| Your objective |
Filter the listing below, please, and copy only the lines with the word "Cmmm".

| Data records |
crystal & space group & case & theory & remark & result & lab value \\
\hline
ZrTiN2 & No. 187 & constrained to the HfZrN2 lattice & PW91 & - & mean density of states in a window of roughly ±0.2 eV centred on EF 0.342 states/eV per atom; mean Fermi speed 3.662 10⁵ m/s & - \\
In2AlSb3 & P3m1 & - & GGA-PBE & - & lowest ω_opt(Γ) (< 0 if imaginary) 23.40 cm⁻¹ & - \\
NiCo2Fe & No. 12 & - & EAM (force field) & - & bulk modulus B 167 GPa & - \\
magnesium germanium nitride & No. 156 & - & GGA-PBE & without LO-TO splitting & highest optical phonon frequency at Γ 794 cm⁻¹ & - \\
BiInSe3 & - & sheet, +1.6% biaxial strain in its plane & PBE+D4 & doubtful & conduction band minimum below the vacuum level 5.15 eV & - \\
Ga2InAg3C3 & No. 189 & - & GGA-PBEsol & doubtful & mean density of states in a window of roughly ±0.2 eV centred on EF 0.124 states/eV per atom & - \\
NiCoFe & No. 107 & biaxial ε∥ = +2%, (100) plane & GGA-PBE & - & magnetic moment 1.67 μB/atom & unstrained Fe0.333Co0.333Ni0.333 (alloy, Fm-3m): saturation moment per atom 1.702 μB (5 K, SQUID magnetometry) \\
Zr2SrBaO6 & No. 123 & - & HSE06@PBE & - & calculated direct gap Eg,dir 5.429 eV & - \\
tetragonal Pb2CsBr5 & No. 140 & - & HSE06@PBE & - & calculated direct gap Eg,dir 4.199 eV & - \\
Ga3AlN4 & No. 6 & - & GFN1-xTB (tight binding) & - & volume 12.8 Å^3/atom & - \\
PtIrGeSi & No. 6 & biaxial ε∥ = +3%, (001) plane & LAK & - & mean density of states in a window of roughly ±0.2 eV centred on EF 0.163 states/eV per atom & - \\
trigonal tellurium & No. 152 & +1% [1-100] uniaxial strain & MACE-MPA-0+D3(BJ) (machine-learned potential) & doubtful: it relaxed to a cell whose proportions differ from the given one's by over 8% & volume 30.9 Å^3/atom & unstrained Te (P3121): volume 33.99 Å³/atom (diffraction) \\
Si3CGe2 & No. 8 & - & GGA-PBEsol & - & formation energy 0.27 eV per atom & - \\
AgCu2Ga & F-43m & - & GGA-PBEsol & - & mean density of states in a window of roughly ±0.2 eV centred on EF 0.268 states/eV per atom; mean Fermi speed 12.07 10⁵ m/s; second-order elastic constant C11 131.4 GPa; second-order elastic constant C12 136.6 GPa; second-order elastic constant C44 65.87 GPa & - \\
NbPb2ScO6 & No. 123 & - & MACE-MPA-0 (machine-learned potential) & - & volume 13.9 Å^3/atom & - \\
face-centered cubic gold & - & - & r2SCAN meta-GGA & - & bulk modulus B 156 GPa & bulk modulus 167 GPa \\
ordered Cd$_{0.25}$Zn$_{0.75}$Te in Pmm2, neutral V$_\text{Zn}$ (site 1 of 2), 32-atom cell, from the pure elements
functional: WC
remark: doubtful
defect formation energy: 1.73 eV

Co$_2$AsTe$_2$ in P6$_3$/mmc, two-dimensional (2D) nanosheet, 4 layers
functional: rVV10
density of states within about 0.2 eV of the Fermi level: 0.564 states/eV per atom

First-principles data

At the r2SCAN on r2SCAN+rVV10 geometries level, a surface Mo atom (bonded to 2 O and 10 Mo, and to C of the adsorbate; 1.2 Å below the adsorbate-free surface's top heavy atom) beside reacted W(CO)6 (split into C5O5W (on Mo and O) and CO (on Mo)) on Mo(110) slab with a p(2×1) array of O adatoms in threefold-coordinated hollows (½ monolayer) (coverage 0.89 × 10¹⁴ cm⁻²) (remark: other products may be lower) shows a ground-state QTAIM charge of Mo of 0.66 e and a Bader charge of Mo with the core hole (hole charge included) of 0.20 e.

--

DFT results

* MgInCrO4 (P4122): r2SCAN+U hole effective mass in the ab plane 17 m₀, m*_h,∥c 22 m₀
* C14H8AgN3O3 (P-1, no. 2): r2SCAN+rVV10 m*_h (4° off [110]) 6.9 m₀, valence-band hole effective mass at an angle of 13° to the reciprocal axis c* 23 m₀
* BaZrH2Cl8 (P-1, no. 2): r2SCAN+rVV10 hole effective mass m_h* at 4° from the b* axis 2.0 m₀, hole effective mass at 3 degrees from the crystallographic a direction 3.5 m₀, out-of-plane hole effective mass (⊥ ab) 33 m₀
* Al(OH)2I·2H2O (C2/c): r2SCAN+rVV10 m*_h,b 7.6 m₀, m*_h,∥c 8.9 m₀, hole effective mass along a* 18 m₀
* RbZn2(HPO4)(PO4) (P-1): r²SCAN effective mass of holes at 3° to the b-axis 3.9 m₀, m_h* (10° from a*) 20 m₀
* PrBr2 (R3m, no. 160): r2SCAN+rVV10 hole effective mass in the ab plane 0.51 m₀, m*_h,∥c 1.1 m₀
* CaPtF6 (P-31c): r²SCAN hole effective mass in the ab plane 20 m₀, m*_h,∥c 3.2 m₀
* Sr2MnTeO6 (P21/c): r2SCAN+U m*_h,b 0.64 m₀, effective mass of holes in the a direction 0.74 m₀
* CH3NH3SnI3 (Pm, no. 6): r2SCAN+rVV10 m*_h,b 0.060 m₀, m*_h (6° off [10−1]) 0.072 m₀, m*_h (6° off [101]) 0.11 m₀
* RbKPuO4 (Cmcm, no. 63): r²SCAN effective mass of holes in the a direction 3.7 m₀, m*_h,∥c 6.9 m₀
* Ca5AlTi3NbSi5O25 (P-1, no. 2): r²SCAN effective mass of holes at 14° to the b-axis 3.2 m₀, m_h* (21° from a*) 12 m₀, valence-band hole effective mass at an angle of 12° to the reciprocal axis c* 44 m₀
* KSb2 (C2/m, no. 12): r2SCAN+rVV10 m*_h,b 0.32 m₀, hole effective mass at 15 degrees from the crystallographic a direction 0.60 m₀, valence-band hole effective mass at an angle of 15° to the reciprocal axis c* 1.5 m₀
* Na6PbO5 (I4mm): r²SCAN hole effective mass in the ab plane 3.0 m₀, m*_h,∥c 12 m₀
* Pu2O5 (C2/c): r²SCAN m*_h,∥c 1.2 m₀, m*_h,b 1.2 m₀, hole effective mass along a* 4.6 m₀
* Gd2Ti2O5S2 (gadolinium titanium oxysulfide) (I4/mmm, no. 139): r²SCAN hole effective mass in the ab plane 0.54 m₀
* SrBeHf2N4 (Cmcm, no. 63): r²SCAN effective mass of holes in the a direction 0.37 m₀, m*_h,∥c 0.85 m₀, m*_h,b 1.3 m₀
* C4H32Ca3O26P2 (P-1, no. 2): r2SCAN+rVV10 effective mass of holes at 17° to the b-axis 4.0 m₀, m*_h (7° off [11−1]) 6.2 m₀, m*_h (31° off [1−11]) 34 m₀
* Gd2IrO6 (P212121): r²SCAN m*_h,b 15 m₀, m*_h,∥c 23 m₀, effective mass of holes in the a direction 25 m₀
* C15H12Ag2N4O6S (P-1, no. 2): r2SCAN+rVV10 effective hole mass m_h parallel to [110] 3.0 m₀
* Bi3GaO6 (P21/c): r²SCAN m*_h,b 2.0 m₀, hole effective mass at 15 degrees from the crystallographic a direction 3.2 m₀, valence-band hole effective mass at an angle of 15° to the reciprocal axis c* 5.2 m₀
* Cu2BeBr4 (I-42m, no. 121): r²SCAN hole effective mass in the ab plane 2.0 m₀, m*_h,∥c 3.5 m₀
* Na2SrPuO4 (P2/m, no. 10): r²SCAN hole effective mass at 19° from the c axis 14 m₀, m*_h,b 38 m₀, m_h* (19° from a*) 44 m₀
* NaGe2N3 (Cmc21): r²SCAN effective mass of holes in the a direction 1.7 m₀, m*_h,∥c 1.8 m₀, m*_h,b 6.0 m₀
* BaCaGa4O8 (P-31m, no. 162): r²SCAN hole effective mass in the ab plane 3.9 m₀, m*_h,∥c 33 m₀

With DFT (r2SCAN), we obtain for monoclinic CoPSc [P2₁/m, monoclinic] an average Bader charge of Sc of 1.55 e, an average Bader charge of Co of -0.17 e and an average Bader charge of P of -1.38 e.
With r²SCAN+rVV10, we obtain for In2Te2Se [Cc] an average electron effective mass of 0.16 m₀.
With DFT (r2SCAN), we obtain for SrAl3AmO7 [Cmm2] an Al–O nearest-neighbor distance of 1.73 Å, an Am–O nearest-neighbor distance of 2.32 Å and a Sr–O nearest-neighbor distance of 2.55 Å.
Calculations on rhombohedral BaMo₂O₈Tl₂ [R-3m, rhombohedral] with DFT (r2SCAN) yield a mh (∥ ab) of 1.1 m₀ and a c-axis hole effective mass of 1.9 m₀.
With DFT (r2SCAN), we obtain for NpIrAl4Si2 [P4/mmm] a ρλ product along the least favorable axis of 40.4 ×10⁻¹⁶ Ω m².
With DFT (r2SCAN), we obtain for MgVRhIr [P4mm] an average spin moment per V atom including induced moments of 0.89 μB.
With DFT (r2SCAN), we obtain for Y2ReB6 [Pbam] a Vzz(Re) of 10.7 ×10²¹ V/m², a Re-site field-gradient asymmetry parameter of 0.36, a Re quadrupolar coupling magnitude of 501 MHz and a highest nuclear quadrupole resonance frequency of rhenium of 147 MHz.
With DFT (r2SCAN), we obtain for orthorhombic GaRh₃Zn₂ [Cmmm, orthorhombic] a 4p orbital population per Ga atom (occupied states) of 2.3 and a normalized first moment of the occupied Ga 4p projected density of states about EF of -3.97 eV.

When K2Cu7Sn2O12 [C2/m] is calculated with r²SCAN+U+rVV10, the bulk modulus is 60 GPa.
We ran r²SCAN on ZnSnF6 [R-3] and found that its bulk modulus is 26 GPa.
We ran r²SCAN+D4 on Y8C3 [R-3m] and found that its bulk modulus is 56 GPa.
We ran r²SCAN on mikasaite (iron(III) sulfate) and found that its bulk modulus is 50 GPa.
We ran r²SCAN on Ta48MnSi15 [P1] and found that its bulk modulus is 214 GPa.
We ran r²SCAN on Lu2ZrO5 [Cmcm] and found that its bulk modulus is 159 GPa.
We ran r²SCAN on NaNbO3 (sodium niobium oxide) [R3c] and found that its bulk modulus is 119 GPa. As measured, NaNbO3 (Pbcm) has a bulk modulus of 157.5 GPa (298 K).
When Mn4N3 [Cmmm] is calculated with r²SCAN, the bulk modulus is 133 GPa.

| Completed exercise |
With DFT (r2SCAN), we obtain for orthorhombic GaRh₃Zn₂ [Cmmm, orthorhombic] a 4p orbital population per Ga atom (occupied states) of 2.3 and a normalized first moment of the occupied Ga 4p projected density of states about EF of -3.97 eV.
When Mn4N3 [Cmmm] is calculated with r²SCAN, the bulk modulus is 133 GPa.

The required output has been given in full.